A characterization of translation and modulation invariant Hilbert space of tempered distributions

Let \(\mathcal {S}(\mathbb {R}^n)\) be the Schwartz space and \(\mathcal {S'}(\mathbb {R}^n)\) be the space of tempered distributions on \(\mathbb {R}^n\).
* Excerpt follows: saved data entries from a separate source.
First-principles data

Crystal  Space group  System  Theory  Remark  Result  lab value
Ta3Co7RuAl  P3m1  -  HSEsol  -  density of states within about 0.4 eV of the Fermi level 0.442 states/eV per atom; spin polarisation near the Fermi level -9.30 %; largest spin moment on one atom 2.113 μB  -
WPdNi2Ge2  P4mm  -  LDA  -  density of states within about 0.2 eV of the Fermi level 0.765 states/eV per atom  -
Cs2 Hf1 O3  Cmcm  -  r2SCAN+D3(BJ)  -  static dielectric constant 11.8  -
F6 Ti1 Zn1  Fm-3m  at 4 GPa  LC-ωPBE  -  calculated smallest direct gap 12.25 eV  -
Cd3 Hg2 S4 Se1  Imm2  -  r²SCAN  -  density of states within about 0.2 eV of the Fermi level 0.284 states/eV per atom  -
Ba1 O3 Ta1  Pm-3m  -  r²SCAN  -  bulk modulus 196 GPa  -
Cd4 Mg3 S2 Se5  R3m  -  PBEsol+D3  doubtful: it includes the strain energy of another functional's geometry  formation energy -0.95 eV/atom  -
Ba1 Hg1 K1 Sb1  F-43m  -  MACE-MPA-0+D3(BJ) (machine-learned potential)  -  volume 34.4 Å³/atom  -
C2H6Hg  P21/c  at 1.5 GPa  PBEsol+D3(BJ)  -  hole mass (harmonic mean over directions) 1.408 m_e  -
SrAgTeCl  P4/nmm  -  GGA-PBEsol  -  mean electron effective mass 0.21 m_e  -
Cd1 Pb2 Sn1 Te4  P2/m  -  r²SCAN  -  formation energy -0.41 eV/atom  -
Hf1 Ir1 Si1  P-62m  -  MACE-MPA-0 (machine-learned potential)  -  lowest optical phonon at the zone centre (negative if imaginary) 64.12 cm⁻¹  -
Ca1 Ga4 O7  C2/c  +1.5% uniaxial strain along [010], other dimensions held  DD-r2SCANH  -  calculated band gap 5.81 eV  -
Ag1 Al4 Ni3  P-4m2  -0.8% uniaxial strain along [001]  EAM (force field)  -  volume 14.9 Å³/atom  -
HfV2N2  Immm  -  PET-OMAD-S (machine-learned potential)  -  shear modulus (Hill average) 112.5 GPa; Young's modulus (Hill average) 285.8 GPa; Poisson's ratio (Hill average) 0.270; longitudinal speed of sound in a polycrystal 6.301 km/s; transverse speed of sound in a polycrystal 3.535 km/s; elastic Debye temperature 520.8 K  -
Cs2 Ir1 O6 Rb1  Fm-3m  -  MS2  -  calculated band gap 0.65 eV  -
Ca2 Rh1  Fm-3m  -  OFR2  -  density of states within about 0.2 eV of the Fermi level 0.784 states/eV per atom; mean Fermi velocity 3.938 10⁵ m/s  -
C8H10N2O6  P1  at 1.5 GPa  HSE06+D3  -  lattice constant a 4.772 Å; lattice constant b 5.162 Å; lattice constant c 9.321 Å; density 1.743 g/cm³; mean distance to the nearest neighbour 1.101 Å; shortest distance from C to its first shell of neighbours 1.079 Å  C8H10N2O6 (P1): a = 4.918, b = 5.49, c = 9.532 Å (293 K, X-ray diffraction, on the paper's own axes)
dhcp Al  -  -  EAM (force field)  -  volume 16.7 Å³/atom  Al (Fm-3m): volume 16.41 Å³/atom (diffraction)
Ag2 Co1 Si1 Te4  I-4  -  HSE  not the ground state  net magnetic moment 0.38 μB/atom  -
Ba1 Mn1 O8 Sb2  C2/m  spins parallel  HSE  -  largest spin moment on one atom 2.935 μB  -
Cl10 H6 Pb4 Si4  P-1  at 4.5 GPa  r2SCAN+D3(BJ)  -  mean electron effective mass 0.49 m_e  -
Ge2 La2 O1 Y2  I4/mmm  -  HSE  -  calculated band gap 0.00 eV  -
Be2 Cd2 S1 Se4 Zn1  Cc  P1 order with 58% unlike pairs  PBEsol+D3(BJ)  doubtful: it includes the strain energy of another functional's geometry  energy relative to the Cm order with 42% unlike pairs -0.795 meV/atom  -
Na3SiTe3  C2/m  -  sX-LDA  -  calculated band gap 1.84 eV  -
Ag2 In5  C2/m  -  AM05  -  density of states within about 0.2 eV of the Fermi level 0.399 states/eV per atom  -
B1 Co1  Pnma  -  r²SCAN  -  density of states within about 0.2 eV of the Fermi level 0.191 states/eV per atom  -
Au1 Pd2 Ta1  I4/mmm  -  GGA-PBEsol  -  bulk modulus 232 GPa  -
La1 Li2 S1 Sb1 Te3  Pm  -  PET-OMat-S+D3(BJ) (machine-learned potential)  without LO-TO splitting  highest zone-center phonon frequency 309 cm-1  -
C4H14Br2CoN2O6  P21/c  -  r²SCAN  -  formation energy -0.74 eV/atom  -
Ba1 K2 O4 Pt1  I-4m2  -  r2SCAN+rVV10  doubtful: a missing or small moment may come from starting with too little spin, or none  calculated band gap 0.00 eV  -
Ba1 O6 Ru2 Sr1  Imm2  -  TASK  -  net magnetic moment 0.44 μB/atom  -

In this article, we prove that if \(\mathcal {H} \subseteq \mathcal {S'}(\mathbb {R}^n)\) is a non-zero Hilbert space of tempered distributions which is translation and modulation invariant such that

$$\begin{aligned} |(f,g)| \le C \Vert f\Vert _{\mathcal {H}} \end{aligned}$$

for some \(C>0\) and for all \(f\in \mathcal {H}\), then \(\mathcal {H}=L^2(\mathbb {R}^n)\), where \(g(x) = e^{-x^2}\) for all \(x\in \mathbb {R}^n\) and \((\cdot , \cdot )\) denotes the standard duality pairing between \(\mathcal {S'}(\mathbb {R}^n)\) and \(\mathcal {S}(\mathbb {R}^n)\) with respect to which \((\mathcal {S}(\mathbb {R}^n))^*=\mathcal {S'}(\mathbb {R}^n)\).